Sri Pajaka Kshetra


Sri Madhvacharya

Dec 05, CANADA (SUN) — Pajaka is a village in Udupi Taluk, in Karnataka state in India. It is the place where the famous Dvaita philosopher Sri Madhvacharya was born. Madhvacharya, also known by name Poornaprajna and Anandathirta, is one of the illustrious Sampradaya Acaryas in the Brahma Madhva Gaudiya Vaisnava Sampradaya.

A great deal of historical evidence is available about Madhvacharya's life and times in Pajaka. His birth pastimes and the many places he frequented in the village are now visited by pilgrims who come to take darshan of the great Acarya.

Sri Anantapadmanabha Mandira

The main complex at Sri Pajaka Kshetra includes the house where Sri Madhvacharya was born and raised, along with a temple of Sri Anantapadmanabha, and the temple of Sri Madhvacharya Himself. The complex is managed by Sri Kaniyooru Matha, one of the eight mathas established by Sri Madhvacharya in the Udupi region. The current pontiff of Sri Kaniyooru Matha, Sri Sri Vidyavallabha Tirtha, resides in the temple complex.

Sri Pajaka Kshetra is located 13 Kilometers southeast of the famous Udupi Sri Krishna Matha , also established by Sri Madhvacharya.

The importance of Pajaka Kshetra is narrated in a small biographical poem entitled Sampradaya Paddhati, written by Sri Madhvacharya's direct disciple, Sri Hrushikesha, the mula yati of Sri Palimaru Mata. Some of the information found in the Sampradaya Paddhati, in a Kannada compilation translated by Sri Vyaasanakere Prabhanjanacharya, is paraphrased below:

The Birth of Vasudeva:

Sri Madhvacharya was born after prolonged prayers offered to Lord Sri Anantheshwara of Udupi, by his parents . Called Vasudeva at birth, Madhvacharya is an incarnation of Vayu (the Wind god), the son of Lord Narayana and Lakshmi. So, it is very appropriate that Madhvacharya was born in Sri Pajaka Kshetra, where Narayana and Lakshmi reside in the form of Parashurama and Durge.

The Five Ponds:

Lord Parashurama created four ponds, or tanks, in Sri Pajaka Kshetra. Each one is named after the particular weapon he used to create the pond. Parashutirtha was created with his axe; Dhanustirtha was created with his bow; Baanatirtha with his arrow; and Gadhaatirtha with his mace. Each of the four ponds reflects a cornerstone of dharma: tapassu (austerity); daye (mercy); shuchi (purity); and satya (truth). Bathing in these ponds helps a devotee to attain salvation.

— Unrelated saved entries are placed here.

Calculated properties

Crystal; Symmetry; System; Method; Remark; Result
Pb2Sn2SeTe3; C2/m; -; HSE06; -; calculated E_g^dir 0.565 eV
GaSF; Pnnm, orthorhombic; two-dimensional (2D) nanosheet, 4 monolayers; r2SCAN; -; hole effective mass (harmonic mean over directions) 6.068 m_0
TaW4Mo; P21/m, monoclinic; -; PBEsol; -; volume per atom 16 Å3/atom
MoCo4Pt; F-43m, cubic; point defect Fe_{Mo}, 1-in-4 replacement; PBEsol+DMFT; -; "highest long-lived on-site d-electron moment in the paramagnetic (PM) phase 2.469 μB; maximum short-time (τ = 0) d-shell moment 2.763 μB"
LaTiGe (100); P4/nmm, tetragonal; 6.2-Å-thick slab; HSE12s; -; calculated energy gap 0.0 eV
LaPt4Ni; P-31m; neutral Pt vacancy (8-fold site), 36-atom cell; r2SCAN; -; "average nearest-neighbor outward relaxation at the defect site -0.028 Å; max. displacement of host atoms 0.065 Å"
MgSc2Pd3 (101); P4/mmm, tetragonal; 9.3-Å-thick slab; r2SCAN; -; "average nearest-neighbor distance 2.704 Å; separation of the film's two opposite outermost atomic planes 7.973 Å; minimum interatomic distance 2.584 Å"
Sr2PtZn3Ga4; P-4m2, tetragonal; point defect Pt_{Zn}^× (5-fold site), 30-atom supercell, elemental reference states; PET-OMat-S (machine-learned potential); -; formation enthalpy -1.4 eV
C14 Laves phase BaMg2 (10-10); -; 11.3-Å-thick slab; r2SCAN; -; mean density of states in a window of roughly ±0.2 eV centred on E_F 0.910 states/eV per atom
Ta3W5 (110); P4/mmm, tetragonal; 11.3-Å-thick slab; r2SCAN; -; surface energy γ 3.2 J m-2
BaCaCdAsBi; Cmc21; (110) surface, 8.9 Å film; PBEsol; -; surface energy γ 0.7 J m-2
TiPd4Ni3Ge4 (001); P-42m, tetragonal; 19.2-Å-thick slab; r2SCAN; -; net magnetic moment μ 0.1 Bohr magnetons per atom
La2YSc; R3m, rhombohedral; -; PBEsol; -; bulk elastic modulus 36 GPa
Sr2Ni2SnSi3; Cm, monoclinic; -; r2SCAN; -; "polycrystalline P-wave velocity 5.217 km/s; transverse wave speed c_T in a polycrystalline solid 2.965 km/s; Debye characteristic temperature from elastic data 363.1 K"
Ca4YIn5; P4/mmm; -; SOGGA; -; mean density of states in a window of roughly ±0.2 eV centred on E_F 0.489 states/eV per atom
Cs2BaZnCdS4; Cm, monoclinic; -; MS-B86bl; doubtful: it includes the strain energy of another functional's geometry; E_form -1.2 eV per atom
sodium hydrogen difluoride; Pnnm, orthorhombic; -; PBEsol; -; calculated E_g^dir 7.127 eV
CsAlC2O6; P-1, triclinic; -; HSE12; -; calculated energy gap 6.9 eV
BaScAuTe3 (010); P21/m, monoclinic; 13.0-Å-thick slab; r2SCAN; -; EA 3.5 eV
Li2BaSrSb2; P-3m1, trigonal; point defect Sr_{Li}^×, supercell size: 24 atoms; r2SCAN; -; "average nearest-neighbor outward relaxation at the defect site 0.152 Å; max. displacement of host atoms 0.531 Å"
Cs2LuAgF6 (110); Fm-3m, cubic; 9.7-Å-thick slab; r2SCAN; -; ionization potential (IP) 6.0 eV
UCrO4; P21/c; (001) surface, 8.0 Å film; r2SCAN; doubtful; largest atomic spin magnetic moment 2.847 μB
BaNiSnGe2; I4mm; -; r2SCAN; -; volume per atom 22 Å3/atom
Pd3CuIn2; P4/mmm, tetragonal; -; HSE06; -; calculated energy gap 0.0 eV
Cd2SnBr6; C2/m, monoclinic; point defect Al_{Cd}, 1-in-8 replacement; rVV10; doubtful: the cell may not be fully relaxed; calculated largest spacing between adjacent energy levels near the Fermi level 1.765 eV
Y4Ru2Ag; -; (0001) film, about 8 Å thick (on the ordered crystal's own axes), with Er for the outermost Y; PBEsol; -; "mean density of states in a window of roughly ±0.2 eV centred on E_F 2.699 states/eV per atom; spin polarisation near the Fermi level -80.38 %; largest atomic spin magnetic moment 2.498 μB"
SrPdSi (001); P213, cubic; 6.5-Å-thick slab; r2SCAN; -; mean density of states in a window of roughly ±0.2 eV centred on E_F 0.469 states/eV per atom
CoAsO4; C2/m, monoclinic; two-dimensional (2D) nanosheet, 1-layer-thick film; r2SCAN; -; ionization potential (IP) 7.8 eV
Y2PdGa; P4/mmm, tetragonal; -; PET-OMat-S (machine-learned potential); -; bulk elastic modulus 74 GPa
Cd2SPo; I-42d, tetragonal; -; PBEsol; -; lowest Γ-point phonon frequency excluding acoustic modes (imaginary reported as negative) 30.22 cm⁻¹
CrNi5 (110); P4/mmm, tetragonal; 3.5-Å-thick slab; MEAM (force field); -; surface energy γ 1.9 J m-2
Hf4TaNb3N8; Pm, monoclinic; point defect Zr_{Hf} (site 3 of 4), 1-in-8 replacement; HSE06; -; substitution energy -0.1 eV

As was the tradition in those days, people (including Vasudeva's own parents) collected water from each of the four ponds every day, for ablution and other rituals. The way to the ponds was treacherous, and the distance too much for many people to traverse. In response to the concern his mother expressed about the difficulty in visiting the ponds, Vasudeva created a fifth pond right in the backyard of his parents' house, and demonstrated that the new pond contains water from all four of Parashurama's ponds. This fifth pond, called Vasudevatirtha, still exists. Bathing in these holy waters gives one the utmost kind of salvation.

Vasudevatirtha Tank

The Slaying of Manimanta:

Manimanta was a demon with a strong hatred for Vayu and Lord Narayana. He was slain once by Bhima in the Mahabharata times, and by Sri Krishna at a different time. Born again, Manimanta was biding his time to take revenge. Once during his adolescence, Vasudeva was on his way to see Durge. Sensing an opportunity, Manimanta took the form of a venomous serpent and bit Vasudeva. The bite had no affect whatsoever on Vasudeva, who simply pressed his big toe down on the serpent's head, killing the demon. At the place where Manimanta was slain, the impression of Vasudeva's toe can still be seen. The dimensions of the impression stand as a testament that Vasudeva was an incarnation of Vayu.

The Footprints:

On another occasion when Vasudeva was visiting Durge on the hill, his mother called for him. Being the ever-obedient son and a mischievous boy, Vasudeva responded immediately, jumping from the top of the hill to land on a rock near his home. Because he had the strength of Vayu, the jump left Vasudeva's footprints where he landed. The renowned saint, Sri Vadiraja Tirtha of Sri Sodhe Matha, has installed an idol of Sri Madhvacharya on the footprints, in the Sri Madhava Mandira complex, pictured above.

The place where Manimantasura was slain

The Significance of Visiting Sri Pajaka Kshetra

Visiting Lord Parashurama and Durge, bathing in Vasudevatirtha, and praying at the footprints of Sri Madhvacharya paves the way to salvation for the devoted. Performing these tasks at Sri Pajaka Kshetra gives one the same benefits as performing austerities and seva at the three holy dhamas of Kashi, Gaya, and Prayaga.